== Work request ==
Check these three statements against the margarita recipe. For each one, answer yes if it agrees with the recipe or no if it does not, and quote the exact words that decide it.
1. The cucumber liquid mixed with tequila can be kept in the refrigerator for as long as 8 hours.
2. The solids left after straining are saved for the garnish.
3. The recipe calls for one third of a cup of granulated sugar.
[Opening Text block section]
SPICY CUCUMBER MARGARITAS



Spicy Cucumber Margaritas image

Verdant and herbaceous, this margarita is slightly more work than the classic, but you can produce it hours in advance. Some cocktail recipes call for preparing simple syrup on the stovetop, then combining with other ingredients, but this one uses a blender to combine the cucumbers, cilantro, sugar, lime zest and juice as a shortcut. Using delicate, thin-skinned Persian cucumbers ensures a vibrant color, and cilantro adds grassy notes. Because the heat levels of jalapeños can fluctuate, allow guests to garnish with sliced jalapeño to taste.

Provided by Alexa Weibel

Categories     cocktails

Time 15m

Yield 6 drinks (1 1/2 cups each)

Number Of Ingredients 8

1 pound Persian cucumbers (about 7 cucumbers), roughly chopped
1/2 cup roughly chopped cilantro leaves and tender stems
1/3 cup granulated sugar
1 1/2 teaspoons finely grated fresh lime zest plus 1/4 cup lime juice (from about 3 limes)
2 teaspoons minced jalapeño, plus more diagonal slices for garnish
Sea salt, as needed
6 to 8 ounces white tequila, depending on preferred strength
Ice, as needed

Steps:

  • In a high-speed blender, blend the cucumbers, cilantro, sugar, lime zest, lime juice and minced jalapeño until mixture is foamy and blended. (Reserve the lime rinds for Step 3.)
  • Pour mixture into a fine-mesh sieve set over a large measuring cup and strain liquid from solids. (You may want to stir the liquid a bit to speed up the process.) You should have 1 1/2 cups strained liquid; discard the solids. Stir in a large pinch of salt (about 1/8 teaspoon). Mix strained cucumber liquid with tequila; set aside or refrigerate for up to 8 hours.
  • When ready to serve, rim your glass with salt, if desired. Using the reserved lime rinds, moisten the rim of a rocks glass. Set 3 tablespoons sea salt in a shallow rimmed plate, and dip the moistened rim of each glass into the salt to coat. Fill glasses with ice.
  • Working in batches, shake margaritas in an ice-filled cocktail shaker. Divide among prepared rocks glasses. Set a slice or two of jalapeño directly on top of the ice in each glass, as desired for heat, and serve immediately.
[Closing Text block section]
[Opening Extracted data section]
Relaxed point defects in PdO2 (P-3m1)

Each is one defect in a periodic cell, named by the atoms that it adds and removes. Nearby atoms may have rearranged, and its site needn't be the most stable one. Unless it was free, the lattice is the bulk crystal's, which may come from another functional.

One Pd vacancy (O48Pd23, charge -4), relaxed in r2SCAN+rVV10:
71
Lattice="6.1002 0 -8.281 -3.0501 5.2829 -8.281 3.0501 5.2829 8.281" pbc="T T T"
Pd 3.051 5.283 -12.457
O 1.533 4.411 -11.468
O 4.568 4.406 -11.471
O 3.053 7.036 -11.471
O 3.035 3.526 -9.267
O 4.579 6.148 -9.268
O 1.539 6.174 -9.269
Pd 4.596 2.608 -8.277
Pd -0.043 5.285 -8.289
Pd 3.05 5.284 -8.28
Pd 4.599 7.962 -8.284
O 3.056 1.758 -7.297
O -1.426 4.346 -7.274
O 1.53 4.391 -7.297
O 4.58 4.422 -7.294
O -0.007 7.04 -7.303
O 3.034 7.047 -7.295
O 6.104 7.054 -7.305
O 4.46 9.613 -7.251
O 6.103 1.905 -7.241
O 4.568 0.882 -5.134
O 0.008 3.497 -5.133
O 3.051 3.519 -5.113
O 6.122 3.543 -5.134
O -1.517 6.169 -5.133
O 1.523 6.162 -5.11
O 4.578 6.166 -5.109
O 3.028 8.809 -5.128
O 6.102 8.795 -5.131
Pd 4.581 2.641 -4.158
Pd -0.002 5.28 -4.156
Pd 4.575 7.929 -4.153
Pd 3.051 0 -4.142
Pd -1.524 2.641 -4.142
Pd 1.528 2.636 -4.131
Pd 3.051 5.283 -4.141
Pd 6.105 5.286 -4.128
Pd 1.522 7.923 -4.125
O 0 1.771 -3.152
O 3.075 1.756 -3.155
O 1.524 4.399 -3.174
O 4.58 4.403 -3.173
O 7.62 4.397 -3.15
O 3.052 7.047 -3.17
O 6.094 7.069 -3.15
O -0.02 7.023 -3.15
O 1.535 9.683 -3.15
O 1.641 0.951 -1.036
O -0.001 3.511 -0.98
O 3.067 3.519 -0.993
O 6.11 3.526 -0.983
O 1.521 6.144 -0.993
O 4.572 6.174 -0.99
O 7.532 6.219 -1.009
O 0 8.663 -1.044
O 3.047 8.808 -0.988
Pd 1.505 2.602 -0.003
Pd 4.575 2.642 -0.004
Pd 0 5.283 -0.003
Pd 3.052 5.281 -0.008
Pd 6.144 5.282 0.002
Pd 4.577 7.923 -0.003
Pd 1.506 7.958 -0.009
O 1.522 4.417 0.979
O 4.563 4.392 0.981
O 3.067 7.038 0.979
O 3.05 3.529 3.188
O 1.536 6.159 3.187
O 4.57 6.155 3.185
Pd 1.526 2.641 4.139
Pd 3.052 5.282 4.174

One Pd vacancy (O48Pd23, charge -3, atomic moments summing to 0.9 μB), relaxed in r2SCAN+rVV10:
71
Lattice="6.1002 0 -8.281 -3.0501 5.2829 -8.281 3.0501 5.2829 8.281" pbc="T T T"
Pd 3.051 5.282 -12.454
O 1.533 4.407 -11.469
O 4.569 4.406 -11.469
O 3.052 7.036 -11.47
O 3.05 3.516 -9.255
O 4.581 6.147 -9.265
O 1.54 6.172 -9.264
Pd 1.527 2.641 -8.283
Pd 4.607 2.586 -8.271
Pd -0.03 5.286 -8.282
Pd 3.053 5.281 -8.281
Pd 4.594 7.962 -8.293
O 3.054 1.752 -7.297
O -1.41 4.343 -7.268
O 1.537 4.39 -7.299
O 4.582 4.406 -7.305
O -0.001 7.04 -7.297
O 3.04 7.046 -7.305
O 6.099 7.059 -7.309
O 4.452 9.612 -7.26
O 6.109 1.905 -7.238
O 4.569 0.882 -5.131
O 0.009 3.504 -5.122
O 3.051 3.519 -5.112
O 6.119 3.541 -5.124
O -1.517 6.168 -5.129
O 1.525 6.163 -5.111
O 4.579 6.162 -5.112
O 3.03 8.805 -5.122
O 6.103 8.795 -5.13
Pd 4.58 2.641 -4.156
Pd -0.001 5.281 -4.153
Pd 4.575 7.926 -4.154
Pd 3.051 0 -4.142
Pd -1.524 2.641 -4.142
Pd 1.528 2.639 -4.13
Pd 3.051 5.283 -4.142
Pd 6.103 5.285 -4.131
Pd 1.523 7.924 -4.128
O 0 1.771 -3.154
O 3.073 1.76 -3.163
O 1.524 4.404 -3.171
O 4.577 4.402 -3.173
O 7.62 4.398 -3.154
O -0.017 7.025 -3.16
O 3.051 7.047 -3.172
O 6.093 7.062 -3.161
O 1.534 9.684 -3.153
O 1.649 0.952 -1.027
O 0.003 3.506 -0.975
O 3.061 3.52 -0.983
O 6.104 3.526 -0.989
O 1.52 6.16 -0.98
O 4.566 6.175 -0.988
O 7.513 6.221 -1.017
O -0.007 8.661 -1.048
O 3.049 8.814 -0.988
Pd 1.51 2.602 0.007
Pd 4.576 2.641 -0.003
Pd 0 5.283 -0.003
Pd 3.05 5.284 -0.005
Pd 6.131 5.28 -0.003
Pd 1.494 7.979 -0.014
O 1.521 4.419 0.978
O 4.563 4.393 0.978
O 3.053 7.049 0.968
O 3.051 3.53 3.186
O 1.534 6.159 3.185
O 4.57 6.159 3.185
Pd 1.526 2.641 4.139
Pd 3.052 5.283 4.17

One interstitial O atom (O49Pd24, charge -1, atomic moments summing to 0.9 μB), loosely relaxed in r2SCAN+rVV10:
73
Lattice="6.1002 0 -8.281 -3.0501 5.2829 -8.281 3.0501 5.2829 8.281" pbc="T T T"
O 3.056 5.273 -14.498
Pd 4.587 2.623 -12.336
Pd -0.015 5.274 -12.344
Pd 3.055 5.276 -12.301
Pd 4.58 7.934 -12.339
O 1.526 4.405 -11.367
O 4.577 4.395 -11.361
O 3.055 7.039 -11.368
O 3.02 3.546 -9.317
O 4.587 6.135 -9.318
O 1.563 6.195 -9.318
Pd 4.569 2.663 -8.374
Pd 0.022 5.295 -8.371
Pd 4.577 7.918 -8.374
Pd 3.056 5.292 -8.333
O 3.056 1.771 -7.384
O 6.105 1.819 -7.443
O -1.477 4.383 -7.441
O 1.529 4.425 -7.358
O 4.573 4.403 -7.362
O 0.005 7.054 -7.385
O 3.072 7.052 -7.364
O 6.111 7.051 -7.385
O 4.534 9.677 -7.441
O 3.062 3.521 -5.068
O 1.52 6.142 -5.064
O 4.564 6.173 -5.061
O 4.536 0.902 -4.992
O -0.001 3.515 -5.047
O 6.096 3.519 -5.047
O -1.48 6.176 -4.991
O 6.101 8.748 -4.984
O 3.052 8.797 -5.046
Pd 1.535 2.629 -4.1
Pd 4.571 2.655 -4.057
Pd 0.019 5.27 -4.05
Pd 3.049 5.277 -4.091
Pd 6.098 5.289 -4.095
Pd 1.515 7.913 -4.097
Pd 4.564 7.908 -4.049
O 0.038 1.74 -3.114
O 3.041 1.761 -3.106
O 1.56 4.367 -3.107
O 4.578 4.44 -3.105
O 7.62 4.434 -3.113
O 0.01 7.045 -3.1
[Closing Extracted data section]
== Exercise answer ==
1. Yes: "set aside or refrigerate for up to 8 hours"
2. No: "discard the solids"
3. Yes: "1/3 cup granulated sugar"